Much like Palma, the campaign distanced from that contractor, claiming he'd been fired and that Kennedy believes that “anyone who violated the law on January 6 should be subject to appropriate criminal and/or civil penalties.” The only trouble is: In listening to the rhetoric of Kennedy himself, it's not completely clear what he believes. Amid last week's controversy over the email in question, RFK Jr. claimed that “reasonable people, including Trump opponents, tell me there is little evidence of a true insurrection” on that day rioters stormed the Capitol: “They observe that the protesters carried no weapons, had no plans or ability to seize the reins of government, and that Trump himself had urged them to protest ‘peacefully.’”

These so-called “reasonable people” in Kennedy’s ear are dead wrong, of course, and he followed it up a few hours later with another statement acknowledging that his “understanding that none of the January 6 rioters who invaded the Capitol were carrying firearms was incorrect.”

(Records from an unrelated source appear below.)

ML estimates for real and hypothetical materials (not simulated directly).

Calculations on Bi₃NbO₉Zr (space group P2₁, No. 4) with ML-r2SCAN yield a conduction-band polaron binding energy of 180 meV. Calculations on Ba₆HfO₈ (space group Fm3̄m, No. 225) with ML-r2SCAN yield a conduction-band polaron binding energy of 157 meV. Calculations on Ac₂PbS₄ (space group I4̄2d, No. 122) with ML-r2SCAN+rVV10 and r2SCAN yield a conduction-band polaron binding energy of 52 meV. Calculations on skutterudite As₃Ir with ML-r2SCAN yield a conduction-band polaron binding energy of 5 meV.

# Predictions of a model fitted to DFT for possibly hypothetical materials

With ML-r2SCAN+SOC, we obtain for K6Rb6Zn3As2P4 (P31m, No. 157) a conduction-band spin-splitting coefficient α of 0.0665 eV Å.
Calculations on CsRbNa2I4 (P2/m) with ML-r2SCAN+SOC yield a conduction-band spin-splitting coefficient α of 0.0000 eV Å.
Calculations on TlAsS2 (P-1, No. 2) with ML-r2SCAN+SOC yield a conduction-band spin-splitting coefficient α of 0.0000 eV Å.
Calculations on Rb2Ga2As2O (I4/mmm, No. 139) with ML-r2SCAN+SOC yield a conduction-band spin-splitting coefficient α of 0.0000 eV Å.
With ML-r2SCAN+SOC, we obtain for C10H10N4InS4 (C2/m, No. 12) a conduction-band spin-splitting coefficient α of 0.0000 eV Å.
With ML-r2SCAN+SOC, we obtain for GeTaO4 (Cc) a conduction-band spin-splitting coefficient α of 0.1580 eV Å.
Calculations on BaMgBiI (R-3m) with ML-r2SCAN+SOC yield a conduction-band spin-splitting coefficient α of 0.0000 eV Å.
With ML-r2SCAN+SOC, we obtain for KPaZrO5 (C2/c, No. 15) a conduction-band spin-splitting coefficient α of 0.0000 eV Å.
Calculations on RbSrBr3 (R-3, No. 148) with ML-r2SCAN+SOC yield a conduction-band spin-splitting coefficient α of 0.0000 eV Å.
With ML-r2SCAN+SOC, we obtain for C14H24Cu2O22 (P-1, No. 2) a conduction-band spin-splitting coefficient α of 0.0000 eV Å.
With ML-r2SCAN+SOC, we obtain for alluaudite-type NaCdIn2(PO4)3 a conduction-band spin-splitting coefficient α of 0.0000 eV Å.
With ML-r2SCAN+SOC, we obtain for MgSr8As6 (R-3, No. 148) a conduction-band spin-splitting coefficient α of 0.0000 eV Å.
Calculations on Pb2SbF7 (Cmc2_1, No. 36) with ML-r2SCAN+SOC yield a conduction-band spin-splitting coefficient α of 0.3013 eV Å.
With ML-r2SCAN+SOC, we obtain for C2H2BrN3Zn (P2_1/c, No. 14) a conduction-band spin-splitting coefficient α of 0.0000 eV Å.
Calculations on CsBiMgTe3 (Cmcm, No. 63) with ML-r2SCAN+SOC yield a conduction-band spin-splitting coefficient α of 0.0000 eV Å.
Calculations on Y7Si2NBr12 (P-1, No. 2) with ML-r2SCAN+SOC yield a conduction-band spin-splitting coefficient α of 0.0000 eV Å.
Calculations on Tl3OI (P6_3/mmc, No. 194) with ML-r2SCAN+SOC yield a conduction-band spin-splitting coefficient α of 0.0000 eV Å.
Calculations on NaTlZrF6 (P-31c, No. 163) with ML-r2SCAN+SOC yield a conduction-band spin-splitting coefficient α of 0.0000 eV Å.
Calculations on C13H16N4O4Se (P-1) with ML-r2SCAN+SOC yield a conduction-band spin-splitting coefficient α of 0.0000 eV Å.
Calculations on K2W2MoO10 (P2_1/c, No. 14) with ML-r2SCAN+SOC yield a conduction-band spin-splitting coefficient α of 0.0000 eV Å.
Calculations on Sr3Tl6HgHS7 (P21/c) with ML-r2SCAN+SOC yield a conduction-band spin-splitting coefficient α of 0.0000 eV Å.
Calculations on YBi2O4F (P4/mmm, No. 123) with ML-r2SCAN+SOC yield a conduction-band spin-splitting coefficient α of 0.0000 eV Å.
With ML-r2SCAN+SOC, we obtain for CuInSb2Se5 (Cmc2_1, No. 36) a conduction-band spin-splitting coefficient α of 0.2061 eV Å.
With ML-r2SCAN+SOC, we obtain for Ba5CaO6 (C2/m, No. 12) a conduction-band spin-splitting coefficient α of 0.0000 eV Å.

the LaGa0.25Sc0.75O3/La0.5Y0.5Al0.25Sc0.75O3 interface on a (001) SrZr0.75Ti0.25O3 substrate was studied in an ML model of a dielectric-dependent hybrid + SOC (remark: this method failed a lab check), where its band offset VBM(LaGa0.25Sc0.75O3) − VBM(La0.5Y0.5Al0.25Sc0.75O3) equals -0.02 eV.
Pm-3m ScAl3(110) on F-43m ZnTe(100) was studied in ML-r2SCAN+rVV10 with HSE06 band edges (remark: this method failed a lab check), where its Schottky barrier to the conduction band equals 1.25 eV.
BaCoF5 [C2/m] was studied in ML-r2SCAN+U, where its enthalpy of formation equals -3.12 eV atom⁻¹.
Within ML-r²SCAN, Th3Ni3Bi4 [I-43d] is found to have a G of 52 GPa.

Estimates, from a fitted model

# ML-estimated melting point T_m [K]; ML-estimated thermal conductivity [W/(m K)]
TlHO: 536, 1.68
Ag2KN: 910, 1.96
Cs3PrBr6 (Fm-3m): 1047, 0.501
NiPdGe: 1260, 24.0
Ho3AlO6 (Cmc2_1): 2414, 3.72
Cs1.04Rb0.96: 318, 25.2
SnCl4 (P2/c): 303, 1.18
Rb3Ca2NbGeS8: 1241, 0.75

A fitted model's guesses for possibly hypothetical materials:

BaSr3Ca3V4O17 in R-3m by ML-r²SCAN => mean electron effective mass 4.6 electron masses
Cl₆TiZn in Fm3̄m by ML-r²SCAN => mean electron effective mass 3.6 electron masses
ML-DFT (r2SCAN) gives Li12TeSeO12 [P21] a hole mass of 9 m_e.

# Predictions of a model fitted to DFT for known or invented materials

| Formula | Space group | Theory | Highest polar longitudinal frequency [cm-1] |
|---|---|---|---|
| Ra$_2$SrCr$_3$O$_{12}$ | P2$_1$/c | ML-r2SCAN meta-GGA | 1020 |
| NaCd$_2$GaTe$_4$ | Pmn2$_1$ | ML-r2SCAN and r2SCAN+rVV10 | 222 |
| SrYMo2O8 | I-4 | ML-r2SCAN+U and HSE06 | 881 |
| tristrontium uranate (Sr$_3$UO$_6$) | R$\bar{3}$ | ML-r2SCAN meta-GGA | 661 |
| Ca$_4$PdO$_6$ | R$\bar{3}$c | ML-r2SCAN meta-GGA | 629 |
| AgCd2(PO4)2 | P-1 | ML-r2SCAN and HSE06 | 1180 |
| Mg$_2$Nb$_2$O$_7$ | C2/c | ML-r2SCAN meta-GGA | 970 |
| MgAl2Zn2Se6 | P-1 | ML-r2SCAN meta-GGA | 416 |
Neural-network predictions for possibly hypothetical materials (not calculations).

formula	symmetry	method	remark	result
Cs₄ZnCdSn₂S₈	Cc, no. 9	ML-r²SCAN+rVV10	-	κL (avg., isotopically pure, 300 K, r2SCAN-BTE) 0.41 W/mK
a-SiO₂/a-HfO₂ heterostructure with a ternary oxide interlayer of 50 cation% Po and 50 cation% Y at a cation sheet density of 3.6×10¹⁴ cm⁻²	-	ML-r2SCAN meta-GGA	a learned potential made the glass; this method failed a lab check; the HfO2 is largely crystalline	threshold voltage shift -0.736 V
Ca₃Co₂Zn₂P₄	P3̄m1, no. 164	ML-r2SCAN meta-GGA	-	plasma frequency 2.19 eV
β-AlIn0.5Ga0.5O3/β-Al1.5In0.25Ga0.25O3 on β-AlGaO3(010)	-	an ML model of a dielectric-dependent hybrid + SOC	this method failed a lab check	VBO (β-AlIn₀.₅Ga₀.₅O₃ relative to β-Al₁.₅In₀.₂₅Ga₀.₂₅O₃) 0.21 eV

# Properties predicted by machine learning for materials that may not exist (not calculations)

* Ta3TiN6(111) surface [No. 206]: ML-r2SCAN meta-GGA surface energy 1.15 J/m²
* CoHfAs(101) surface [No. 62]: ML-r2SCAN meta-GGA surface energy 1.81 J/m²
* AlMnSi2(211) surface [No. 136]: ML-r2SCAN meta-GGA surface energy 1.59 J/m²
* RhLa3Te4(11-20) surface [No. 160]: ML-r2SCAN+rVV10 surface energy 0.76 J/m²
* K2Cu2ZrS4 [C2/m], (40-1) surface: ML-r2SCAN meta-GGA surface energy 0.36 J/m²
* Cr3TaTh4B16(010) surface [No. 55]: ML-r2SCAN meta-GGA surface energy 2.65 J/m²
* Ni5Ti(311) surface [No. 216]: ML-r2SCAN meta-GGA surface energy 2.49 J/m²
* Sr2Bi2ZnHf3O12 [P21], (001) surface: ML-r2SCAN meta-GGA surface energy 0.98 J/m²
{"formula": "NiSi (111)/LaCuO₂ (112̄0) interface, coincidence cell 2", "xc": "ML-r²SCAN+rVV10", "remark": "this method failed a lab check", "work of separation [J/m²]": 1.73}
{"formula": "Au (100)/Bi₂Te₂Se (0001) interface", "xc": "ML-r²SCAN+rVV10", "remark": "this method failed a lab check", "work of separation [J/m²]": 0.81}
{"formula": "Na (110)/trigonal GeO₂ (101̄0) interface", "xc": "ML-r²SCAN+rVV10", "remark": "this method failed a lab check", "work of separation [J/m²]": 2.35}
{"formula": "OsP₂ (101)/Cu₂ZnSnS₄ (100) interface", "xc": "ML-r²SCAN+rVV10", "remark": "this method failed a lab check", "work of separation [J/m²]": 1.69}
{"formula": "Ti₂N (110)/SrMg₂N₂ (0001) interface", "xc": "ML-r²SCAN+rVV10", "remark": "this method failed a lab check", "work of separation [J/m²]": 2.58}
{"formula": "RbI (100)/CuSe₂ (101) interface", "xc": "ML-r²SCAN+rVV10", "remark": "this method failed a lab check", "work of separation [J/m²]": 0.27}
{"formula": "orthorhombic SrZrO₃ (010)/FeGaN₂ (010) [Pmc2₁] [wurtzite (10-10)] interface", "xc": "ML-r²SCAN+rVV10", "remark": "this method failed a lab check", "work of separation [J/m²]": 1.96}
{"formula": "I-42d ZnSnSb2(110) on Pbam Pb3O4(100)", "xc": "ML-r²SCAN+rVV10", "remark": "this method failed a lab check", "work of separation [J/m²]": 0.92}
{"formula": "VTc (110)/rhombohedral MoS₂ (0001) interface", "xc": "ML-r²SCAN+rVV10", "remark": "this method failed a lab check", "work of separation [J/m²]": 1.80}
{"formula": "R-3m PdCoO2(01-12) on P6/mmm NdGa2(10-11)", "xc": "ML-r²SCAN+rVV10", "remark": "this method failed a lab check", "work of separation [J/m²]": 2.23}
{"formula": "β-Co (100)/Si (100) interface", "xc": "ML-r²SCAN+rVV10", "remark": "this method failed a lab check", "work of separation [J/m²]": 3.60}
{"formula": "MoGe₂ (100)/ScAlN₂ (010) [wurtzite (10-10)] interface", "xc": "ML-r²SCAN+rVV10", "remark": "this method failed a lab check", "work of separation [J/m²]": 2.14}
{"formula": "monoclinic MoO₂ (101̄)/Ba₃In₂O₆ (001) interface", "xc": "ML-r²SCAN+rVV10", "remark": "this method failed a lab check", "work of separation [J/m²]": 0.85}
{"formula": "Mo₂B (001)/AgAlTe₂ (110) interface", "xc": "ML-r²SCAN+rVV10", "remark": "this method failed a lab check", "work of separation [J/m²]": 2.31}
{"formula": "Li (110)/BaF₂ (111) interface", "xc": "ML-r²SCAN+rVV10", "remark": "this method failed a lab check", "work of separation [J/m²]": 0.51}
{"formula": "NbAs (001)/InTe (100) interface", "xc": "ML-r²SCAN+rVV10", "remark": "this method failed a lab check", "work of separation [J/m²]": 2.61}
{"formula": "BaO (100)/SrTa₂O₆ (100) interface", "xc": "ML-r²SCAN+rVV10", "remark": "this method failed a lab check", "work of separation [J/m²]": 0.76}
{"formula": "Cu₂WS₄ (001)/GaP (110) interface", "xc": "ML-r²SCAN+rVV10", "remark": "this method failed a lab check", "work of separation [J/m²]": 0.25}
{"formula": "LuNiSb (110)/PbI₂ (0001) [4H polytype] interface", "xc": "ML-r²SCAN+rVV10", "remark": "this method failed a lab check", "work of separation [J/m²]": 0.57}
{"formula": "YNbO₄ (221̄)/MoSe₂ (0001) interface", "xc": "ML-r²SCAN+rVV10", "remark": "this method failed a lab check", "work of separation [J/m²]": 0.43}
{"formula": "Li (100)/Ba₄Sb₂O (001) interface", "xc": "ML-r²SCAN+rVV10", "remark": "this method failed a lab check", "work of separation [J/m²]": 0.54}
{"formula": "KBr (100)/La₂Zr₂O₇ (110) interface", "xc": "ML-r²SCAN+rVV10", "remark": "this method failed a lab check", "work of separation [J/m²]": 0.36}
{"formula": "Cmcm CaSO4(001) on Fm-3m TaAs(100)", "xc": "ML-r²SCAN+rVV10", "remark": "this method failed a lab check", "work of separation [J/m²]": 0.45}
{"formula": "Pd₃P₂S₈ (0001)/SiC (111)B [F4̄3m] interface", "xc": "ML-r²SCAN+rVV10", "remark": "this method failed a lab check", "work of separation [J/m²]": 0.79}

- amorphous Si-Ta-O-N (cation ratio Si:Ta = 85:15, N/(N+O) = 0.05): ML-DFT (r2SCAN) (remark: a learned potential made the glass) formation energy -2.79 eV/atom
- amorphous Bi33Te67: ML-r2SCAN+D3 (remark: a learned potential made the glass) formation energy -0.17 eV/atom
- amorphous Ga-Ta-O-N (cation ratio Ga:Ta = 76:24, N/(N+O) = 0.36): ML-DFT (r2SCAN) (remark: a learned potential made the glass) formation energy -1.81 eV/atom
- amorphous Si-Ta-Y-O-N (cation ratio Si:Ta:Y = 59:28:13, N/(N+O) = 0.4): ML-DFT (r2SCAN) (remark: a learned potential made the glass) formation energy -2.20 eV/atom
- amorphous Ga–Sb–Se–S (6 at.% Ga, 6 at.% Sb, 80 at.% Se and 8 at.% S): ML-r2SCAN+D3 (remark: a learned potential made the glass) formation energy -0.02 eV/atom
- amorphous Al57Te28Y15 oxynitride with 39% N: ML-DFT (r2SCAN) (remark: a learned potential made the glass) formation energy -2.05 eV/atom
- amorphous La₀.₆Ta₀.₂₉Si₀.₁₁Ox: ML-DFT (r2SCAN) (remark: a learned potential made the glass) formation energy -3.40 eV/atom
- amorphous Ge–As–Te (23 at.% Ge, 12 at.% As and 65 at.% Te): ML-r2SCAN+D3 (remark: a learned potential made the glass) formation energy 0.08 eV/atom
- amorphous Si–Sb–Se (6 at.% Si, 18 at.% Sb and 76 at.% Se): ML-r2SCAN+D3 (remark: a learned potential made the glass) formation energy -0.11 eV/atom
- amorphous As62Al32Y6 oxynitride with 7% N: ML-DFT (r2SCAN) (remark: a learned potential made the glass) formation energy -2.29 eV/atom
- amorphous Si₀.₆₅Al₀.₂₂Y₀.₁₃Ox: ML-DFT (r2SCAN) (remark: a learned potential made the glass) formation energy -3.06 eV/atom
- amorphous Ga–Ge–Te–Se (8 at.% Ga, 23 at.% Ge, 12 at.% Te and 57 at.% Se): ML-r2SCAN+D3 (remark: a learned potential made the glass) formation energy -0.21 eV/atom
- amorphous Ge–Sb–Se–S (30 at.% Ge, 3 at.% Sb, 59 at.% Se and 8 at.% S): ML-r2SCAN+D3 (remark: a learned potential made the glass) formation energy -0.18 eV/atom
- amorphous Ge–Sb–Se (21 at.% Ge, 33 at.% Sb and 46 at.% Se): ML-r2SCAN+D3 (remark: a learned potential made the glass) formation energy -0.09 eV/atom
- amorphous Si10S10Se80: ML-r2SCAN+D3 (remark: a learned potential made the glass) formation energy -0.06 eV/atom
- amorphous Ta-Si-La-O-N (cation ratio Ta:Si:La = 61:23:16, N/(N+O) = 0.4): ML-DFT (r2SCAN) (remark: a learned potential made the glass) formation energy -2.25 eV/atom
Estimates from a network trained on simulations for materials that may not exist (not simulated directly)

With ML-r²SCAN, we obtain for non-crystalline CaSiSbSe (atomic ratio Ca:Si:Sb:Se = 32:28:4:36) (remark: a learned potential made the glass) a static k value of 13.6.
Calculations on non-crystalline Si–Mg–Y–O–N (27.1 at.% Si, 15.4 at.% Mg, 4.2 at.% Y, 8 at.% O and 45.3 at.% N) with ML-r²SCAN (remark: a learned potential made the glass) yield a static k value of 11.0.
# ML estimates

According to ML-r2SCAN, Na3Ag3As2 (R-3m, No. 166) has an electron effective mass m* of 0.207 m₀. According to ML-r2SCAN with HSE06 band edges, P incorporated on the Si sublattice (PSi) in BaSi6ON8 (Imm2, No. 44) (remark: further charges may be stable) has a (+/0) CTL above the VBM of 4.54 eV. According to ML-r2SCAN, Hf6Si3Te2H6S (P-6m2, No. 187) has a G of 62 GPa. At the ML-HSE06 level, Ba3Al10TiO20 (C2/m, No. 12) shows an electronic contribution to the dielectric constant of 3.00. According to ML-r2SCAN, Au in the Ta matrix (T = 900 K) has a ΔG_seg at grain boundaries of -0.52 eV. According to ML-r2SCAN+rVV10, BeGaGeAs3 (P2221) has a G of 54 GPa. According to ML-r2SCAN+rVV10, amorphous Zr0.5Nb0.4Ta0.1O2.25 (remark: a learned potential made the glass) has a gravimetric density of 5.35 g/cc. At the ML-r2SCAN level, Zr10Zn3Bi3 (Cmmm, No. 65) shows a formation energy of -0.34 eV atom⁻¹. According to ML-r2SCAN with HSE06's shift, amorphous Ti0.61Nb0.23K0.16O1.88 (remark: a learned potential made the glass; this method failed a lab check) has an estimated optical band gap (Tauc) of 4.14 eV. According to ML-r2SCAN with hybrid band edges, amorphous Ti0.8Si0.2O2 on In2AsP (remark: a learned potential made the glass; this method failed a lab check) has a conduction-band edge of Ti0.8Si0.2O2 above that of In2AsP of 1.90 eV. According to ML-r2SCAN, amorphous Si62Ga17Sn11Zn10 oxide (remark: a learned potential made the glass) has a static dielectric constant ε0 of 6.09. At the ML-r2SCAN+rVV10 with HSE06 band edges level, the trigonal ZrSe2(0001)/cubic ZrO2(110) interface shows a valence-band edge of ZrSe2 above that of ZrO2 of 0.51 eV.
A fitted model's guesses for possibly hypothetical materials (not first-principles results):

GaNi3Sc4(02-21) slab (R-3m) / ML-BEEF-vdW, on RPBE's structures / adsorption energy of CO by BEEF-vdW: -2.02 eV
CuP2Sn(0 0 1) slab (I-42d) / an ML model of the study of adsorption in HSE06 (starting from r²SCAN's structures) / adsorption energy of OH by HSE06: -0.19 eV
MgNb3Ru4(1 0 0) slab (I4/mmm) / ML-RPBE / adsorption energy of N by RPBE: -1.51 eV
GaAs (F-43m), (110) surface / an ML model of the study of adsorption in HSE06+D4 (starting from r²SCAN+rVV10's structures) / adsorption energy of O by HSE06+D4: 1.20 eV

“This behavior is inexcusable,” he added.

And yet, Kennedy still seem to be excusing it, giving weight to the Trumpian implication that “prosecutorial discretion was abused for political ends” in cases against January 6 insurrectionists—while maintaining a degree of plausible deniability, as usual. “I would appoint a special counsel to look at that,” Kennedy told NewsNation’s Chris Cuomo on Monday. “My purpose, Chris, is not to exonerate those people, but rather just to restore peace.”

The big question here is whether Kennedy is knowingly playing into Trump narratives, or if he’s actually buying into some of this as a noted conspiracy theorist himself. “We’re all drinking from fire hoses,” he told Cuomo Monday, chalking up the January 6 “error” from last week as a legitimate mistake. But whether this is gullibility or bad faith, the effect in November could be the same: to create chaos in November that could ultimately help Trump, an aspiring authoritarian, reclaim the White House. “RFK Jr.’s campaign isn’t building a plan or a strategy to get 270 electoral votes,” Matt Corridoni, spokesperson for the Democratic National Committee, told CNN. “They’re building one to help Trump return to the Oval Office.”